The legislation works along similar lines to the UK’s Climate Change Act 2008, with the new independent Council requiring Sweden’s government to review progress against its emissions goals every four years.
Sweden’s Minister for International Development Cooperation, Isabella Lövin, described the Act as the “most important reform for our children and grandchildren”.
“From now on it will be illegal not to prioritise the climate,” she said in a statement. “This is a day I will tell my stepgrandchild about when she gets a little older.”
Each year, the Swedish government must produce a climate report in its Budget Bill and draw up a climate policy action plan every fourth year to describe how the emissions targets are to be achieved.

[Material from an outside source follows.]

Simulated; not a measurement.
{"formula": "MgFeV(P2O7)2", "space_group": "P1", "property": "band gap", "method": {"name": "HSE06, without phonons or spin–orbit coupling", "program": "dft", "known_error": "In our tests on 44 magnetic insulators of 3d metals, HSE06 missed the measured gap, mostly an edge of absorption, by 0.7 eV on average, and was usually too wide."}, "notes": ["Whether the gap is direct is judged in the zone of the magnetic cell, which is twice as large as the crystal's primitive cell and folds its bands.", "Excitations within a partly filled d shell can absorb light far below this gap.", "The remaining notes are on the crystal's structure and ground state.", "r²SCAN+U can choose the wrong magnetic order, or give one to a crystal that really has none."], "values": {"band_gap_eV": 2.91, "gap_type": "direct", "least_direct_gap_eV": 2.91, "sizes_of_the_largest_moments_within_atomic_spheres_μB": {"Fe": 4.05, "V": 1.51}}, "structure": {"cell": {"a": 4.885, "b": 6.869, "c": 8.221, "alpha": 90.1, "beta": 88.61, "gamma": 70.92}, "sites": [["Mg", "1a", -0.0029, -0.0074, 0.008], ["Fe", "1a", 1.0106, 0.9633, 0.62], ["V", "1a", 0.5788, 0.4294, 0.1441], ["P", "1a", 0.0273, 0.6087, 0.9163], ["P", "1a", 0.186, 0.1787, 0.3214], ["P", "1a", 0.4156, 0.2078, 0.8171], ["P", "1a", 0.5956, 0.7805, 0.4143], ["O", "1a", 0.0677, 0.1872, 0.4927], ["O", "1a", 0.1993, 0.6616, 0.0549], ["O", "1a", 0.2014, 0.0881, 0.8295], ["O", "1a", 0.2373, 0.4464, 0.794], ["O", "1a", 0.3311, 0.3364, 0.2885], ["O", "1a", 0.4051, 0.7868, 0.5632], ["O", "1a", 0.4187, 0.9542, 0.2873], ["O", "1a", 0.5719, 0.1964, 0.9801], ["O", "1a", 0.6193, 0.1539, 0.6735], ["O", "1a", 0.6688, 0.5848, 0.3136], ["O", "1a", 0.7928, 0.5265, 0.9728], ["O", "1a", 0.8701, 0.8267, 0.4516], ["O", "1a", 0.9178, 0.8097, 0.8217], ["O", "1a", 0.9593, 0.1836, 0.1924]], "relaxed_in": "r²SCAN+U (U = 2.5 eV on Fe and 1 eV on V)", "starting_structure": "a calculated one from the Materials Project"}, "ground_state": {"method": "r²SCAN+U", "program": "dft", "energy_above_hull_meV_per_atom": 26, "band_gap_eV": 1.6, "magnetic_order": "antiferromagnetic"}, "run_times": {"this_property": ["HSE06 single point with band energies (42 atoms, 18 k-points, bands at 8 k-points, spin-polarised): 2.2 min on 32 vCPUs (AMD EPYC)."]}}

The legislation strengthens a previous goal to become ‘carbon neutral’ by 2050.
It was passed by the nation’s parliament in June last year by 254 votes to 41, after the proposals were developed by a cross party commission featuring seven of Sweden’s eight parliamentary parties. Only the far right Swedish Democrats sat out the process.
As part of its budget for 2018, Sweden’s government also announced plans last year to invest SEK5bn (£485m) on tackling climate change, safeguarding the environment and boosting sustainable development both at home and abroad.